A Bid to Tackle Youth Unemployment, With a Focus on Employers. But Will it Work?•
Kiersten Marek, Reporter
There are few things more depressing than being young, motivated, and unemployed. And while the problem of youth unemployment, occuring between ages 16 to 24, has gradually improved lately, things are still terrible and, if we unpack the numbers by race, it gets even worse. Caucasian youth have an unemployment rate of around 12 percent, while the share of young African Americans who can’t find jobs is double that.
Helping young people of color get connected to the labor force is a famously tough challenge, and harder still when so many more experienced, older workers are looking for work. But the basic laws of supply demand only begin to scratch at the complexity of this problem, which is wrapped up in some knotty social and cultural factors, too.
Foundations have taken any number of approaches to the problem over the years, spending boatloads of money with mixed results. These days, the hopes of some funders rest on multi-pronged efforts to train young people with concrete jobs skills, but also help them connect with successful adults, establish early ties to employers, and develop the social skills needed to succeed at work.
But given that research shows that employment discrimination on the basis of race remains alive and well, it’s important to persuade employers to be more receptive to young workers of color.
One new funder effort we’re watching is the Rockefeller Foundation’s “Grads of Life” program, which was unveiled in September and is a collaborative effort that includes the Ad Council, Year Up, ConPRmetidos, MENTOR: The National Mentoring Partnership, New Options Project, and Opportunity Nation. The initiative seeks to help catalyze the connection between employers who need to hire and young people looking for work.
The Rockefeller Foundation is in pretty deep on the youth unemployment issue. Through its Employment Pathways Project, under which Grads of Life is funded, the foundation seeks to create a more inclusive economy, especially for young people from low-income communities who are often the biggest losers when economic downturns hit.
But the foundation also aims its pitch at employers, calling America’s “opportunity youth” an “enormous, untapped talent pool for forward-thinking employers” who often struggle to find the right candidates for unfilled jobs.
The Grads of Life initiative has big plans for changing perception and behavior on the side of hiring managers. Through advertising and a dedicated website, the program is reaching out to companies and reimagining the hiring process to include disadvantaged youth who, with shaping and training, can become model employees. The website includes a directory of organizations helping young people prepare for work and testimonials from company hiring staff who are participating in the program and benefiting from the kids’ involvement.
A key strategy of Grads of Life is helping employers start and expand internship and mentoring collaborations with groups like Year Up.

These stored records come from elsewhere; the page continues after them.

"The shortest distance between an atom of the substrate and one of the film.", "interface_dipole_eV": "How far joining raises the film's levels against the substrate's, from where a common vacuum level puts them.", "standard_errors": "Rough allowances for tied endings, a field in a slab, charge in r²SCAN's bands or a semimetal's gap on the k-mesh. They aren't statistical, and leave out the method's own error."}, "search": ["the learned potential PET-MAD, with D3's dispersion, relaxed 32 placings, and has a work of separation of 1.52 J/m² for this one", "CdS ends, before relaxing and in one cell of its face, in Cd₂S₂, Cd₂S₂ at 2.1 Å", "LaMg₃ ends, before relaxing and in one cell of its face, in LaMg₃, LaMg₃ at 2.6 Å"], "other_endings": [], "bonding": "shortest distance across 2.42 Å (Mg–S, the film's atom first); contacts within 1.17 times their covalent radii and 0.7 Å of both atoms' shortest: Mg–S 4.8 per nm² at 2.42–2.86 Å, Mg–Cd 6.9 per nm² at 2.71–3.26 Å, La–S 7.5 per nm² at 2.82–3.09 Å, La–Cd 4.1 per nm² at 3.22–3.44 Å", "structure": {"cell_A": [[0.0, 7.187, 0.0], [-20.282, 0.0, 0.0], [0.0, 0.0, 43.2]], "symbols": "Cd Cd S S Cd Cd S S Cd Cd S S Cd Cd S S Cd Cd S S Cd Cd S S Cd Cd S S Cd Cd S S Cd Cd S S Cd Cd S S Cd Cd S S Cd Cd S S Cd Cd S S Cd Cd S S Cd Cd S S Cd Cd S S Cd Cd S S Cd Cd S S Cd Cd S S Cd Cd S S Cd Cd S S Cd Cd S S Cd Cd S S Cd Cd S S Cd Cd S S Cd Cd S S Cd Cd S S La Mg Mg Mg La Mg Mg Mg La Mg Mg Mg La Mg Mg Mg La Mg Mg Mg La Mg Mg Mg La Mg Mg Mg La Mg Mg Mg La Mg Mg Mg La Mg Mg Mg La Mg Mg Mg La Mg Mg Mg La Mg Mg Mg La Mg Mg Mg La Mg Mg Mg La Mg Mg Mg La Mg Mg Mg La Mg Mg Mg La Mg Mg Mg La Mg Mg Mg", "substrate_atoms": 108, "positions_from_the_learned_potential_A": [[-13.85, 4.38, 7.21], [-10.47, 2.8, 7.21], [-9.4, 4.92, 6.59], [-12.78, 2.27, 6.59], [-13.53, 1.17, 8.71], [-10.15, 6.02, 8.71], [-9.33, 1.24, 8.81], [-12.72, 5.95, 8.81], [-13.54, 4.77, 10.9], [-10.16, 2.42, 10.9], [-9.33, 4.81, 10.83], [-12.71, 2.37, 10.83], [-13.52, 1.2, 12.93], [-10.14, 5.99, 12.93], [-9.3, 1.2, 12.93], [-12.68, 5.99, 12.93], [-13.52, 4.79, 15.0], [-10.14, 2.4, 15.0], [-9.3, 4.79, 15.0], [-12.68, 2.4, 15.0], [-13.52, 1.2, 17.08], [-10.14, 5.99, 17.08], [-9.3, 1.2, 17.08], [-12.68, 5.99, 17.08], [-13.42, 4.78, 19.14], [-10.31, 2.53, 18.95], [-9.34, 4.86, 19.19], [-12.82, 2.33, 19.26], [-13.61, 1.06, 21.36], [-10.02, 6.29, 21.15], [-9.32, 1.52, 21.01], [-12.53, 5.95, 21.22], [-12.73, 4.79, 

-0.104726, 3.79114], [9.765305, 5.026686, 3.59471], [4.807545, 4.938862, 3.55555], [2.134305, -0.141143, 3.598433], [3.164424, -0.402127, 12.767892], [7.748802, 5.727291, 12.799238], [4.596911, 1.600994, 12.729296], [4.093524, 5.26642, 12.753142], [6.124692, 3.686798, 12.970515], [4.884094, -0.124224, 10.967061], [6.929439, -1.625159, 11.024954], [3.879217, 7.004863, 11.025357], [5.91413, 5.431762, 11.041938], [2.83254, 1.41189, 11.038436], [4.144659, 5.211303, 9.239727], [6.154578, 3.689817, 9.240499], [3.103393, -0.363692, 9.24113], [7.670924, 5.690176, 9.239159], [4.625182, 1.672463, 9.24354], [5.90161, 5.432539, 7.43844], [7.88727, 3.9381, 7.438434], [4.878531, -0.116416, 7.516245], [6.929001, -1.619692, 7.451817], [3.871694, 7.006083, 7.455704], [7.736366, 5.757629, 5.694797], [4.590216, 1.602966, 5.739483], [4.06451, 5.263381, 5.735743], [6.10094, 3.693422, 5.507578], [3.151561, -0.409628, 5.711332]]}}], "run_times": ["r²SCAN equation of state in the DFT code (1 atoms): 16 s on 16 vCPUs (Intel Xeon).", "vibrations with the learned potential PET-OMat (108 atoms): 66 s on 16 vCPUs (Intel Xeon).", "search for sites, and vibrations, with the learned potential PET-OMat, 4 runs (88 to 108 atoms): 82 to 291 s each on 16 vCPUs (AMD EPYC, Intel Xeon).", "r²SCAN relaxation, 14 runs (88 to 108 atoms): 35 to 452 s each on 16 vCPUs (AMD EPYC).", "search for the boundary's structure with the learned potential PET-OMat, 3 runs (88 to 100 atoms): 44 to 54 s each on 16 vCPUs (Intel Xeon)."]}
where the all-electron repulsion is over 3 eV. A null is a run that didn't converge or finish, as VASP's may not where its spheres overlap far.", "values": [{"distance_Å": 0.8, "all_electrons_eV": 169.0, "VASP_eV": {"F and Cd at 400 eV": 197.7, "F_h_GW and Cd_sv_GW at 900 eV": 187.6}, "error_in_%": {"F and Cd at 400 eV": 17.0, "F_h_GW and Cd_sv_GW at 900 eV": 11.0}}, {"distance_Å": 0.9, "all_electrons_eV": 105.0, "VASP_eV": {"F and Cd at 400 eV": 123.1, "F_h_GW and Cd_sv_GW at 900 eV": 111.9}, "error_in_%": {"F and Cd at 400 eV": 17.3, "F_h_GW and Cd_sv_GW at 900 eV": 6.6}}, {"distance_Å": 1.0, "all_electrons_eV": 65.86, "VASP_eV": {"F and Cd at 400 eV": 75.61, "F_h_GW and Cd_sv_GW at 900 eV": 68.5}, "error_in_%": {"F and Cd at 400 eV": 14.8, "F_h_GW and Cd_sv_GW at 900 eV": 4.0}}, {"distance_Å": 1.1, "all_electrons_eV": 40.55, "VASP_eV": {"F and Cd at 400 eV": 45.48, "F_h_GW and Cd_sv_GW at 900 eV": 41.46}, "error_in_%": {"F and Cd at 400 eV": 12.2, "F_h_GW and Cd_sv_GW at 900 eV": 2.2}}, {"distance_Å": 1.2, "all_electrons_eV": 23.73, "VASP_eV": {"F and Cd at 400 eV": 26.5, "F_h_GW and Cd_sv_GW at 900 eV": 24.03}, "error_in_%": {"F and Cd at 400 eV": 11.7, "F_h_GW and Cd_sv_GW at 900 eV": 1.2}}, {"distance_Å": 1.3, "all_electrons_eV": 12.89, "VASP_eV": {"F and Cd at 400 eV": 14.6, "F_h_GW and Cd_sv_GW at 900 eV": 13.0}, "error_in_%": {"F and Cd at 400 eV": 13.3, "F_h_GW and Cd_sv_GW at 900 eV": 0.8}}, {"distance_Å": 1.4, "all_electrons_eV": 6.062, "VASP_eV": {"F and Cd at 400 eV": 7.156, "F_h_GW and Cd_sv_GW at 900 eV": 6.115}, "error_in_%": {"F and Cd at 400 eV": 18.0, "F_h_GW and Cd_sv_GW at 900 eV": 0.9}}, {"distance_Å": 1.5, "all_electrons_eV": 1.85, "VASP_eV": {"F and Cd at 400 eV": 2.539, "F_h_GW and Cd_sv_GW at 900 eV": 1.882}}, {"distance_Å": 1.6, "all_electrons_eV": -0.674, "VASP_eV": {"F and Cd at 400 eV": -0.251, "F_h_GW and Cd_sv_GW at 900 eV": -0.65}}, {"distance_Å": 1.8, "all_electrons_eV": -2.896, "VASP_eV": {"F and Cd at 400 eV": -2.735, "F_h_GW and Cd_sv_GW at 900 eV": -2.879}}, {"distance_Å": 2.0, "all_electrons_eV": -3.336, "VASP_eV": {"F and Cd at 400 eV": -3.272, "F_h_GW and Cd_sv_GW at 900 eV": -3.321}}]}, "run_times": ["a free atom's levels in PySCF, in r²SCAN and then Hartree–Fock, to choose its frozen core, 2 runs (1 atoms): 3 s each on 16 vCPUs (AMD EPYC).", "all-electron runs of a free atom in PySCF: a search of its configurations in r²SCAN, and then LDA, PBE0, ωB97M-V, Hartree–Fock, MP2 and CCSD(T), 2 runs (1 atoms): 6 to 22 s each on 16 vCPUs (AMD EPYC).", "all-electron runs of the pair at each distance in PySCF: a search of its configurations in r²SCAN, and then LDA, PBE0, ωB97M-V, Hartree–Fock, MP2 and CCSD(T) (2 atoms): 1,124 s on 32 vCPUs (AMD EPYC).", "a search of the pair's configurations, in all-electron Hartree–Fock in PySCF (2 atoms): 121 s on 16 vCPUs (AMD EPYC).", "all-electron r²SCAN single points without spin in PySCF, of the pair and its atoms (2 atoms): 56 s on 16 vCPUs (AMD EPYC)."]}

The research on mentoring as an effective intervention is growing. A 2011 meta-analysis of programs suggests that youth mentoring is a promising investment area, as it has the capacity to improve youth outcomes across multiple life dimensions. On the side of benefiting business, studies show that corporate mentoring helps to build employee loyalty as well as a positive image for the business.

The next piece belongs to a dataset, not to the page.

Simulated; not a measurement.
{"formula": "MgF2", "space_group": "P4_2/mnm", "property": "a dopant's or impurity's charge states, levels and formation energy", "of": {"defect": "Li on Mg's site"}, "series": ["Guests on Mg's site in MgF2 (P4_2/mnm)", "Li on Mg's site in different crystals"], "results": {"r²SCAN": {"method": {"name": "r²SCAN supercell at one k-point, searched from several starting structures in PBEsol, corrected for its size, and set against HSE06's band edges, with the energies of the states that are stable or nearly so from a larger supercell of 192 atoms", "program": "VASP 6.6.1 for the supercells and the alignment of the band edges, and our DFT code for the host's permittivities, gap in HSE06 and competing phases, with our own scripts for the search, the relaxations and the size correction", "known_error": "As it's run here, 23 levels of single acceptors were 0.20 eV from measured ones on average, or 48% of their mean depth, and mostly too deep. It gave no value for 1 more, which may be the harder ones. The tests of the method as it's run here weren't blind: the calculation, and our rules for which values count, were refined after results on those cases had been seen, though nothing was fitted to them. With earlier builds and no larger supercell, a blind test missed our pass mark on 15 acceptors, whose depths were 0.20 eV from measured ones on average (75% of the mean depth), and mostly too large. Localised holes have come out as much as 0.8 eV too deep, which for Zn in Ga₂O₃ was 108% of the measured depth. Formation energies were checked only for 8 interstitial 3d metals in Si, and were 0.43 eV (16%) from measured ones on average, and mostly too low.", "formation_energies": "They are VASP's, all lowered by 0.05 eV, which is our DFT code's difference from it on single points at a charge of −1, each with its own elements. That is because VASP's PAW files here are lighter."}, "values": {"host_band_gap_in_HSE06_eV": 9.47, "stable_charges": [0, -1], "further_charges_may_be_stable": true, 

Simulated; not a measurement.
{"formula": "Ba8IrPdPt2", "space_group": "Cmmm", "property": "Bader charges", "method": {"name": "r²SCAN, with Bader's analysis of the density", "program": "our DFT code", "known_error": "In our tests on over 100 crystals, our DFT code's and VASP's mean charges of an element differed by 0.01 e in the median, and by about 0.3 e at most, in perchlorates, where our DFT code's match a calculation with all the electrons."}, "notes": ["A Bader charge is not an oxidation state: in a salt it's usually smaller, and in an alloy it also counts how the atoms share the space.", "Our own script averages the atoms' charges, and gives any maximum of the density on a bond between two like atoms of a non-metal or metalloid to those atoms.", "Electrons between the atoms, as in an electride, count as an atom's unless the density has a maximum there.", "The values leave out spin–orbit coupling."], "values": {"mean_charges_e": {"Ba": 0.93, "Ir": -2.08, "Pd": -1.68, "Pt": -1.83}, "mean_basin_volumes_Å3": {"Ba": 40.9, "Ir": 47.6, "Pd": 47.7, "Pt": 47.6}}, "structure": {"cell": {"a": 10.567, "b": 10.579, "c": 9.262}, "sites": [["Ba", "4g", 0.2933, 0, 0], ["Ba", "4h", 0.3035, 0, 0.5], ["Ba", "8n", 0, 0.1984, 0.2407], ["Ir", "2a", 0, 0, 0], ["Pd", "2d", 0, 0, 0.5], ["Pt", "4l", 0, 0.5, 0.2486]], "relaxed_in": "r²SCAN", "starting_structure": "a calculated one from the Alexandria database"}, "ground_state": {"method": "r²SCAN", "program": "our DFT code", "energy_above_hull_meV_per_atom": 18, "magnetic_order": "none"}, "notes_on_the_results": {"notes": ["The remaining notes are on the crystal's structure and ground state.", "The crystal's relaxation began in space group P2/m with 12 atoms in the primitive cell, and ended within 0.03 Å of the higher symmetry of space group Cmmm."]}, "run_times": {"this_property": ["Our DFT code, r²SCAN single point with Bader charges (12 atoms, 200 k-points): 31 s on 16 vCPUs (AMD EPYC)."]}}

Year Up is one of the partners in the Grads of Life program, having received a grant of $500,000 from the Rockefeller Foundation to build and sustain momentum for youth employment. With locations in both Boston and Providence, Year Up facilitates mentoring internships for its students which frequently result in ongoing employment and/or enrollment in higher education. It reports that 85 percent of its graduates are employed or attending college full time within four months of completing the program. We should note that, in addition to the focus on mentoring, we’re seeing a big uptick these days in funder interest in internship programs as part of broader career readiness efforts.
The Rockefeller initiative will be intriguing to watch, given how challenging this terrain has been for philanthropy over the years and how those youth employment efforts that are successful can be quite costly in terms of the outlays per worker. Maybe this effort will be different.